Aug 12, 2019
Student debt contributing to record number of Ontario insolvencies: Study
Student loan debt playing increasing role in Ontario insolvencies
Student debt is playing an increasingly large role in Canadian insolvencies, according to a new study.
In a study entitled ‘Student Debt Crisis – a Generation Buried in Student Debt’ released on Monday, Hoyes, Michalos & Associates Inc. found that student debt contributed to 17.6 per cent of Ontario’s reported insolvencies in 2018, a record over the firm’s nine years of collecting such data.
The study notes that the insolvencies related to student debt may not seem like a large amount, “but put in perspective with the number of student loan borrowers in relation to the overall population, the young age of these borrowers, and the relative health of the economy in recent years, and it is an epidemic.”

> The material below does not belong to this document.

# Approximate values from a learned model (not first-principles results)

Calculations on Ba8PdGa2 (P2/c) with ML-r2SCAN+rVV10, from the Fermi surface yield a mean plasma energy ħω_p of 1.20 eV. With ML-r²SCAN, we obtain for PtAuInBi (P-6m2) a Drude plasma frequency of 5.49 eV. Calculations on CaPd3Si2 (Imma) with ML-r²SCAN yield a Drude plasma frequency of 3.42 eV. Calculations on Ba9Ge4Pd3CN3 (P4mm) with ML-r²SCAN yield a Drude plasma frequency of 1.92 eV. With ML-r²SCAN, we obtain for MgZr8Ti5Sb3Pt (P63/mcm) a Drude plasma frequency of 1.97 eV. Calculations on Mn4Al9Ga3P2 (Cm) with ML-r²SCAN yield a Drude plasma frequency of 2.06 eV. With ML-r²SCAN, we obtain for HfPtZn11 (C2/m) a Drude plasma frequency of 4.94 eV. Calculations on Sc6ZnAl5 (Cmmm) with ML-r²SCAN yield a Drude plasma frequency of 3.13 eV. Calculations on La3Mn4Sn4 (Pm) with ML-r²SCAN yield a Drude plasma frequency of 1.06 eV. With ML-r2SCAN+rVV10, we obtain for RbCe2S6 (Amm2) a Drude plasma frequency of 0.66 eV. With ML-r²SCAN, we obtain for La2ZnSi (P21/m) a Drude plasma frequency of 2.10 eV. Calculations on Co14IrGe (P42/mnm) with ML-r²SCAN yield a Drude plasma frequency of 4.43 eV. Calculations on Au2Mn (Pnma) with ML-r²SCAN yield a Drude plasma frequency of 5.18 eV. With ML-r²SCAN, we obtain for Ba2Ir2Ru2O9 (P1) a Drude plasma frequency of 0.91 eV. Calculations on ScCu5Zn7 (Imm2) with ML-r²SCAN yield a Drude plasma frequency of 4.84 eV. With ML-r2SCAN, from the Fermi surface, we obtain for TiV (P4/nmm) a mean plasma energy ħω_p of 3.73 eV. With ML-r2SCAN, from the Fermi surface, we obtain for Eu2Ta15O32 (R-3) a mean plasma energy ħω_p of 0.51 eV. With ML-r²SCAN, we obtain for CaLaPd2Cu2 (P-3m1) a Drude plasma frequency of 4.18 eV. Calculations on La5ZnGe2 (I4/mcm) with ML-r²SCAN yield a Drude plasma frequency of 1.79 eV. With ML-r²SCAN, we obtain for Fe3Ti (P63/mmc) a Drude plasma frequency of 3.62 eV. With ML-r²SCAN, we obtain for Tb3ThC2 (R-3m) a Drude plasma frequency of 2.69 eV. Calculations on Hf2CoAu (P4/mmm) with ML-r²SCAN yield a Drude plasma frequency of 4.08 eV. With ML-r²SCAN, we obtain for Y8Ge5Cu (I-4) a Drude plasma frequency of 1.31 eV. With ML-r2SCAN+rVV10, we obtain for Ba12Am5Cu (C2/m) a Drude plasma frequency of 1.08 eV. Calculations on Ga12Sn5Pd5 (Imm2) with ML-r²SCAN yield a Drude plasma frequency of 4.49 eV. Calculations on Nb5Si3N (P63/mcm) with ML-r2SCAN, from the Fermi surface yield a mean plasma energy ħω_p of 3.39 eV. With ML-r²SCAN, we obtain for ReMnGe2 (C2/m) a Drude plasma frequency of 2.33 eV. With ML-r²SCAN, we obtain for Sn5Sb3Te2Au10 (C2) a Drude plasma frequency of 4.12 eV. Calculations on NdPtIn (R32) with ML-r²SCAN yield a Drude plasma frequency of 2.71 eV. With ML-r²SCAN, we obtain for ScZr5Al6 (Pm) a Drude plasma frequency of 2.93 eV. With ML-r²SCAN, we obtain for HfZn2Ga5 (C2/m) a Drude plasma frequency of 5.58 eV. With ML-r²SCAN, we obtain for CaPdAuGa2 (I-4m2) a Drude plasma frequency of 5.93 eV.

Among factors contributing to insolvencies according to the study are rising tuition costs and an increased debt load from borrowing from private lenders, but it also found that challenges getting a career started is also a key contributor.

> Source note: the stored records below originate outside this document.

Estimates, from a fitted model

For each compound: ML-estimated band gap [eV]; ML-estimated bulk modulus [GPa]
CeV0.98As0.02O4: 1.86 120
Ti0.94Ge0.06O2: 3.26 201
Te0.8S0.2: 0.67 19.8
Sc2Ti2Te2O5 (I4/mmm, tetragonal): 0.63 64
Cu0.978Y0.022O: 1.32 132
Mg1.6Ba0.4AgInS4: 2.56 52
MoS1.43Se0.57: 1.80 55
CsScSe2: 2.38 41.7
TlAl3Se4: 2.27 31.9
Lu0.8Pr0.2PO4: 8.15 149
Al3GaCuSe7: 2.32 50
Ba1.9Ca0.1YInTe5: 1.34 31.9
Al4SiW2C6: 1.24 219
AgFeSe1.88O0.12: 0.35 42.1
BaKGaSe3: 2.83 23.4
TmCuAs2S6: 1.52 37.5
Be3Bi2: 0.22 60
Co3Se0.2S3.8: 0.44 105
Ba2FeAs2O8: 2.79 68
Li2SiSeO6: 5.45 86
Y0.95Co0.05O0.7H1.6: 2.12 86
Mo3WS8: 1.98 55
GaTeCoO6: 2.54 201
Ba1.3Sr0.7ZnWO6: 3.60 133
CdAg2Te2S6 (R-3m, rhombohedral): 1.85 29.5
Cd2Ca2P2O: 1.66 68
Er(GaS2)3: 2.82 53
Rb3SbTe3: 1.67 11.6
EuErS3: 1.58 77
Rb2PbI4.12Br1.88: 1.70 11.6
EuV2CrO8: 2.26 90
NaGaZr2S6: 2.31 39.6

Estimates, from a fitted model

For each compound: ML-estimated forbidden gap [eV]; ML-estimated tensile modulus [GPa]
NaInSe0.53S1.47: 2.8 61
SrK2Sn3S6: 2.0 41.1
TlI0.92Br0.08: 2.6 23.0
InSb0.97As0.03: 0.17 55
Ge0.84Si0.16Sn: 0.40 79
Y4Se3S4: 1.7 77
Ga0.1Sc0.9CuBa0.03O2: 3.7 132
Sn0.9Ag0.1O2: 3.5 199
Zn0.02Cd0.98S: 2.5 48.8
BaLaTi0.99Ge0.01FeO6: 2.3 189
Cu0.39Ag0.61BiP2Se6: 1.3 34.0
TeAsSe: 0.9 33.7
Si0.7Ge0.3P: 1.5 68
LiZn4As3: 1.0 85
Al4CdS7: 3.9 58
orthorhombic Pd0.95Br0.05SeS (Pbca, #61): 0.75 54
MgSnAs2: 1.1 60
Ca3Sc2Cr2Se2O5: 1.3 129
Zn2TiO9As1.9P0.1: 3.6 93
hexagonal Al0.999S0.999As0.002 (P63/mmc, #194): 2.7 53
Ba4MnTiO8: 2.1 132
Ni3I2O8: 3.1 95
Cs2Ce2Sn2S9: 2.1 33.0
RbPrCoS3: 1.4 44.5
RbLa2AgS4: 2.5 60
CuGa0.53In0.47Se2: 1.3 68
ZnTa2S6: 1.1 58
orthorhombic YbPrTe3 (Cmcm, #63): 0.8 57
Eu0.71Ba0.29Zn2As2: 0.9 83
Ga2Hg2Te2Se3: 1.3 46.1
AgH0.8Li0.2F2: 4.0 22.6
Rb6TlGaPd9Se14: 1.3 26.4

“Graduates leaving university often end up working in unpaid internships, part-time positions, and minimum wage jobs. They are increasingly unable to find a stable job with enough income to support both student loan repayment and living expenses,” the study found.
“People filing insolvency with student loans are working, in fact, 86 per cent reported being employed. It is the quality of their job and income that is at issue.”

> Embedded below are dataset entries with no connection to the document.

Estimates from a network trained on simulations for real and hypothetical materials

When P63/mmc AuSn(10-10) covered by I4/mmm TiAl3(001) is calculated with ML-r²SCAN+rVV10 (remark: this method failed a lab check), the work of separation is 2.3 J m⁻².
# Values estimated by a neural network for materials that may not exist (not calculations)

an ML model of a learned potential run on a-Si0.24Se0.76 finished: dens. = 3.32 g/cm^3
ML-r2SCAN+U run on Cd2Ga3CrO8 (#166) finished: bulk modulus K = 181 GPa
ML-HSE06 + spin-orbit coupling run on In0.1875Al0.125Ga0.6875As/Al0.9375Ga0.0625As0.6875Sb0.3125 heterostructure (substrate: GaAs(001)) (remark: this method failed a lab check) finished: band offset CBM(Al0.9375Ga0.0625As0.6875Sb0.3125) − CBM(In0.1875Al0.125Ga0.6875As) = 0.14 eV
ML-r2SCAN+U run on Mg8Ni3Zn2O13(100) slab (#1) finished: surface formation energy = 1.06 J/m2
ML-r2SCAN with HSE06's shift run on a-In0.61B0.26Ti0.13O1.565 (remark: a learned potential made the glass; this method failed a lab check) finished: predicted E_g (Tauc) = 3.34 eV
ML-r2SCAN+rVV10 with HSE06 band edges run on In8As7P (#216), vanadium-on-In substitution (remark: further charges may be stable) finished: (1+/0) thermodynamic transition level above the valence band edge = 0.01 eV
ML-r²SCAN run on Sr2TiWN4 (#99) finished: orientation-averaged linear expansion coefficient α(300 K) = 7.4 ppm/°C
ML-HSE06 + spin-orbit coupling run on In0.375Ga0.625As0.8125Sb0.1875/InAlP (In content 87.5%) heterostructure (substrate: GaAs0.875P0.125(110)) (remark: this method failed a lab check) finished: band offset VBM(In0.375Ga0.625As0.8125Sb0.1875) − VBM(In0.875Al0.125P) = 0.85 eV
ML-r²SCAN run on Al2IrO6 (#162) finished: free-carrier plasma frequency = 1.16 eV
ML-r²SCAN run on bcc wolfram, dilute Mo dopant finished: solution energy relative to the elemental solute = -0.11 eV
ML-r2SCAN+U run on BaYPuO6 (#163) finished: predicted energy gap = 2.21 eV
ML-r2SCAN+rVV10 run on Cu3Au(111)/N-terminated antiperovskite-type Ti3AlN(111) interface (remark: this method failed a lab check) finished: separation work = 2.83 J/m2
ML-r2SCAN+rVV10 with HSE06 band edges run on single-layer Sb2Te3/ZrN(100) (remark: this method failed a lab check) finished: φ_Bn = -0.44 eV
ML-r2SCAN on a learned potential's paths run on Ti7Pt3 (#12), Ti_i diffusion, path: the easiest finished: E_mig = 0.32 eV
ML-r²SCAN run on ScB3(001) slab (#51) finished: surface formation energy = 2.34 J/m2
ML-r2SCAN+rVV10 run on a-Zr0.65Ga0.19W0.16O2.065 (remark: a learned potential made the glass) finished: E_form = -3.09 eV per atom
ML-r2SCAN+rVV10 run on amorphous Co66Hf34 oxide (remark: a learned potential made the glass) finished: Young's modulus = 121 GPa
ML-r2SCAN+rVV10, averaged at 300 K run on potassium hexafluoroplumbate(IV) (#6) finished: direction-averaged hole mass = 13.1 mₑ
ML-r2SCAN+rVV10 run on KBaInP2 (#57) finished: formation energy from the elements = -0.82 eV per atom
ML-HSE run on In2SbP(101) slab (#122), from the bulk band edges finished: ionization energy = 4.89 eV
ML-r²SCAN run on Pb3(IO3)2Cl4(100) slab (#15) finished: ionization energy = 7.18 eV
ML-r2SCAN+rVV10 run on single-layer PbI2/In(101) finished: unrelaxed work of adhesion = 0.26 J/m2
ML-HSE06 + spin-orbit coupling run on In0.1875Al0.8125As0.0625Sb0.9375/In0.625Al0.1875Ga0.1875As0.125Sb0.875 on AlAs0.1875Sb0.8125(110) (remark: this method failed a lab check) finished: band offset CBM(In0.625Al0.1875Ga0.1875As0.125Sb0.875) − CBM(In0.1875Al0.8125As0.0625Sb0.9375) = -0.38 eV
ML-r2SCAN+rVV10 run on AgMg2ScSe4 (#65) finished: rigidity modulus = 36.9 GPa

Surrogate-model predictions for real and hypothetical materials (not first-principles results)

At the ML-DFT-r2SCAN level, BaSr15Ca15ZnS32 [R-3m] shows an IR intensity of the most intense mode of 2589 km/mol.
According to ML-DFT-r2SCAN, Ba3SeO6 [C2/m] has an IR intensity of the most intense mode of 1240 km/mol.
At the ML-r2SCAN+U and HSE06 level, InGaSnF6 [P312] shows an IR intensity of the most intense mode of 804 km/mol.
At the ML-DFT-r2SCAN level, TaOsSb [P1̄, triclinic] shows an IR intensity of the most intense mode of 420 km/mol.
According to ML-r2SCAN+rVV10 and r2SCAN, GeBi6S11 [Pmn21] has an IR intensity of the most intense mode of 2338 km/mol.
According to ML-DFT-r2SCAN, LaMoN₃ [R3c, rhombohedral] has an IR intensity of the most intense mode of 5794 km/mol.
At the ML-DFT-r2SCAN level, β-tin(II) tetraborate shows an IR intensity of the most intense mode of 1892 km/mol.
At the ML-r2SCAN+rVV10 and r2SCAN level, Ba₂AuN [R3̄m, rhombohedral] shows an IR intensity of the most intense mode of 2802 km/mol.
# Surrogate-model predictions for known or invented materials

Compound, Space group, System, Theory, Isotopically pure lattice thermal conductivity [W m⁻¹ K⁻¹]
In2Tl6Rb4Br3Cl9, #15, 300 K, ML-r2SCAN+rVV10, 0.322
# Machine-learning estimates for materials that may not exist (not simulated directly)

compound & space group & system & theory & remark & transition level above valence band (0/-1) [eV] \\
\hline
La₃CuSnSe₇ & P6₃ & Cu vacancy & ML-DD-RSH-CAM & further charges may be stable & 0.3 \\
AgMg₂AlSe₄ & I4̄2m & Re at the Al position & ML-r²SCAN with HSE06 band edges & further charges may be stable & 2.6 \\
MgSnAsP & I212121 & Al on Mg's site & ML-r²SCAN+rVV10 with HSE06 band edges & further charges may be stable & 1.8 \\
Ba₂GeS₄ & Ama2 & antisite Ge on the S sublattice & ML-r²SCAN+rVV10 with HSE06 band edges & further charges may be stable & 2.4 \\
CNAS (Ca₃Al₃NbSi₂O₁₄) & - & H at an interstitial site & ML-HSE06 hybrid DFT & further charges may be stable & 4.8 \\
InBO₂ & P3̄m1 & Si at the B position & ML-HSE06 hybrid DFT & further charges may be stable & 1.0 \\
K₆Na₂SiSn₃Te₁₂ & P1̄ & Al at the Sn position & ML-HSE06 hybrid DFT & further charges may be stable & 0.5 \\
BaCuAlSi₂S₇ & P3₁ & Ba vacancy & ML-r²SCAN with HSE06 band edges & further charges may be stable & 0.5 \\
indium antimonate & P2₁/c & Ni at the In position & ML-HSE06 hybrid DFT & further charges may be stable & 1.2 \\
Mg₂TeSe & Cm & N at the Se position & ML-r²SCAN+rVV10 with HSE06 band edges & further charges may be stable & 0.5 \\
Na₃NbTe₄ & P4̄3m & native Nb interstitial & ML-HSE06 hybrid DFT & further charges may be stable & 2.0 \\
CsSmTe₂ & R3̄m & Mg at the Sm position & ML-HSE06 hybrid DFT & further charges may be stable; 4f levels left out & 0.3 \\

Values estimated by a neural network for real and hypothetical materials (not first-principles results):

formula, symmetry, functional, L*
BaZn2Zr2, #139, ML-r2SCAN, 77
ordered Ta1.5Nb1.5Ru, #25, ML-r2SCAN, 84
AlGa3Zn3, #148, ML-r2SCAN, 96
MgCo2GeC, Cmcm, ML-r2SCAN, 75
AsSbSr, #38, ML-r2SCAN+rVV10, 76
Au2Ca3La, #11, ML-r2SCAN, 84
C4Sc3, #83, ML-r2SCAN, 69
Ni4Zn, #166, ML-r2SCAN, 84
AgSc, #221, ML-r2SCAN, 66
MgAu4Ge3, P4/mmm, ML-r2SCAN, 88
GeSi5Ti6, #72, ML-r2SCAN, 76
Pd5ScY4, #123, ML-r2SCAN, 76
Ca3EuSe2S2, I4/mmm, ML-r2SCAN+rVV10, 43
PrTi2Zr2, #139, ML-r2SCAN, 82
Au2ScTi, #123, ML-r2SCAN, 71
Pd12TaY3, #123, ML-r2SCAN, 80
Ge2Pt24Si10W2Y, #107, ML-r2SCAN, 79
Cu4Mg3Sc, #123, ML-r2SCAN, 85
La6In3Ru2Rh, P21/m, ML-r2SCAN, 77
CaRhBi, F-43m, ML-r2SCAN+rVV10, 71
GaIn10Nb2Nd2Zn, #189, ML-r2SCAN, 82
Ag2Au2Sr, #12, ML-r2SCAN, 82
AgSY3, #62, ML-r2SCAN, 73
Co2Mn2YZn, #164, ML-r2SCAN, 79
Ac2Hg2La2Ru, #12, ML-r2SCAN, 78
In6MoNb, #123, ML-r2SCAN, 80
C4Pd4RuSb3Sc8, #1, ML-r2SCAN, 73
Cu7KTe6, #1, ML-r2SCAN, 58
Ir2Sc3Y2, #12, ML-r2SCAN, 74
Cu6LiZn12, #166, ML-r2SCAN, 88
As9CaRh12Sn2Sr6, #5, ML-r2SCAN, 75
N4Sc3Zr2, #166, ML-r2SCAN, 79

Student debt is also factoring into an increasingly high number of insolvencies for those aged 18 to 29, and is leading to a younger average age among insolvent student debtors. Student loan debt contributed to 35 per cent of the age bracket’s insolvency claims last year, with the average age of those filing dipping to 34.6 years old, compared to an average of 36.1 in 2012.
The study notes that student debt can’t be dissolved via bankruptcy or a consumer proposal until at least seven years after the debtor has left school, contributing to why the average age of insolvencies falls in the mid-30s.